▶ **TASK OBJECTIVE**
Search the data for the string "mass" and gather each line it is in.

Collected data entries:

Start of Block

Computed values

lithium ozonide (LiO₃) (space group Imm2), +3.6% shear strain between [010] and [100] by PBEsol => density of states within about 0.2 eV of the Fermi level 0.190 states/eV per atom, mean Fermi velocity 3.514 10⁵ m/s, energy relative to the unstrained cell 1.152 meV/atom, shear stress 1.087 GPa
α-tellurium(IV) oxide (space group P4₁2₁2), -2% uniaxial strain along [001] by LDA => volume 13.6 Å³ per atom [measured: unstrained TeO2 (P41212): volume 14.70 Å³/atom (diffraction)]
erbium oxide fluoride (ErOF) (space group Cmme) by r²SCAN-L => net moment 0.00 μB per atom
ordered Cd₀.₅Hg₀.₅Se (space group P4/mmm), at 1 GPa by r2SCAN => volume 23.1 Å³ per atom
Pd₅Bi (space group Cmme), +0.75% uniaxial strain along [100] by HSE06 => density of states within about 0.4 eV of the Fermi level 0.406 states/eV per atom, energy relative to the unstrained cell 0.285 meV/atom, uniaxial stress, positive in tension 0.761 GPa
RuAu7 (space group Fm-3m), on the lattice of RuIr7 by PBEsol => net moment 0.00 μB per atom
Ru₃GaC (space group Pm3̄m) by PBEsol => calculated band gap 0.00 eV
Sr₂CaCoS₆ (space group P2₁/c), no spin by r2SCAN => calculated band gap 0.00 eV
C12H8AgN5O3 (space group C2), at 1.5 GPa by r²SCAN+rVV10 => mean electron mass 1.96 electron masses
Ca4SnSiO8 (space group Cmmm), on the lattice of Ca4SiGeO8 by HSE06+BSE => refractive index at 589 nm with excitons 1.960
ordered W₀.₇₅Mo₀.₂₅S₂ (space group Imm2) by LDA => volume 17.0 Å³ per atom
Rb₄PtAs₂ (space group R3̄m), at 6 GPa by HSE06 => volume 32.1 Å³ per atom
PbTe (space group Pm-3m), at 3 GPa by PBEsol => volume 28.2 Å³ per atom [measured: PbTe (Fm-3m) at ambient pressure: volume 33.36 Å³/atom (120 K, diffraction)]
TiNi₇ (space group P6̄m2) by r2SCAN => calculated band gap 0.00 eV
C3H5NO2 (space group P-1) by rVV10 => mean electron mass 1.37 electron masses
ordered Cd₀.₅Hg₀.₅Se₀.₇₅S₀.₂₅ (space group Pm) by PBEsol => lowest optical phonon at the zone centre (negative if imaginary) 22.96 cm⁻¹, reflectance at 589 nm 28.74 %, refractive index at 589 nm 3.116, extinction coefficient at 589 nm 0.741, refractive index at 193 nm 2.205, extinction coefficient at 193 nm 1.492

Simulation summary

clean Ge(3 ML)/Si(001)-(2×1), reaction SiH2Cl2(g) → SiH2Cl* + Cl* (dissociative adsorption; the two halves go to facing atoms of two dimer rows) at whichever two nearby dimer atoms give the lowest path (bare Ge and bare Ge), slab model with a 2.36 nm² lateral cell | r2SCAN+rVV10 | Si-Ge bond length of the newly formed bond in the product 2.37 angstrom | Cl-Ge bond length of the newly formed bond in the product 2.24 angstrom
clean Ge(001)-2×1, reaction Si3H8(g) → Si2H5* + SiH3* (dissociative adsorption; the two halves go to facing atoms of two dimer rows) at whichever two nearby dimer atoms give the lowest path (bare Ge and bare Ge), 2.56 nm² cell | r2SCAN+rVV10 | r(Si-Ge) of the shorter of the two newly formed bonds in the final state 2.37 angstrom | longer of the two new Si-Ge bond distances in the product 2.40 angstrom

Within r²SCAN, HfScP2 [#123] is found to have a density of 6.528 g/cm^3, a mean NN distance of 2.620 Å, a length of lattice vector a of 3.722 Å, a cell parameter along the c axis of 5.240 Å and an average of the 6 shortest interatomic distances from the Hf site of 2.628 Å.
Within r²SCAN, Zr3Se [#63] (lattice parameters set to Ti3Se values) is found to have an electronic DOS in a window of about ±0.2 eV centered on the Fermi energy of 0.518 states/eV per atom, a polycrystalline shear modulus in the Voigt-Reuss-Hill approximation of 91.61 GPa, an aggregate Young's modulus Y (VRH) of 245.9 GPa, a Poisson's ratio from the Hill-averaged bulk and shear moduli of 0.342, a longitudinal wave velocity of the polycrystalline aggregate of 6.518 km s⁻¹ and a shear sound speed (polycrystalline) of 3.192 km s⁻¹.
Within GGA-PBEsol, WNbC2 [#25] is found to have an electronic DOS in a window of about ±0.4 eV centered on the Fermi energy of 0.520 states/eV per atom.
Within HSE, AlAgPtRu [#216] is found to have a spin polarization around the Fermi energy of -44.66 % and a maximum local spin moment of 1.762 μ_B.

Q: What does GGA-PBEsol give for SrBaNI (space group P-6m2)?
A: The lowest optical-branch frequency at the BZ center (negative for an imaginary mode) is 34.15 cm⁻¹, the mean clamped-ion dielectric constant is 6.025, the average lattice thermal conductivity at room temperature is 1.709 W/(m K), the phonon thermal conductivity κph in the plane normal to c at room temperature is 1.910 W/(m K), the lattice thermal conductivity κL along c at room temperature is 1.308 W/(m K) and the lattice thermal conductivity (κxx + κyy + κzz)/3 at room temperature with one isotope per element is 1.711 W/(m K).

End of Block

▶ **RESPONSE BOX**
C12H8AgN5O3 (space group C2), at 1.5 GPa by r²SCAN+rVV10 => mean electron mass 1.96 electron masses
C3H5NO2 (space group P-1) by rVV10 => mean electron mass 1.37 electron masses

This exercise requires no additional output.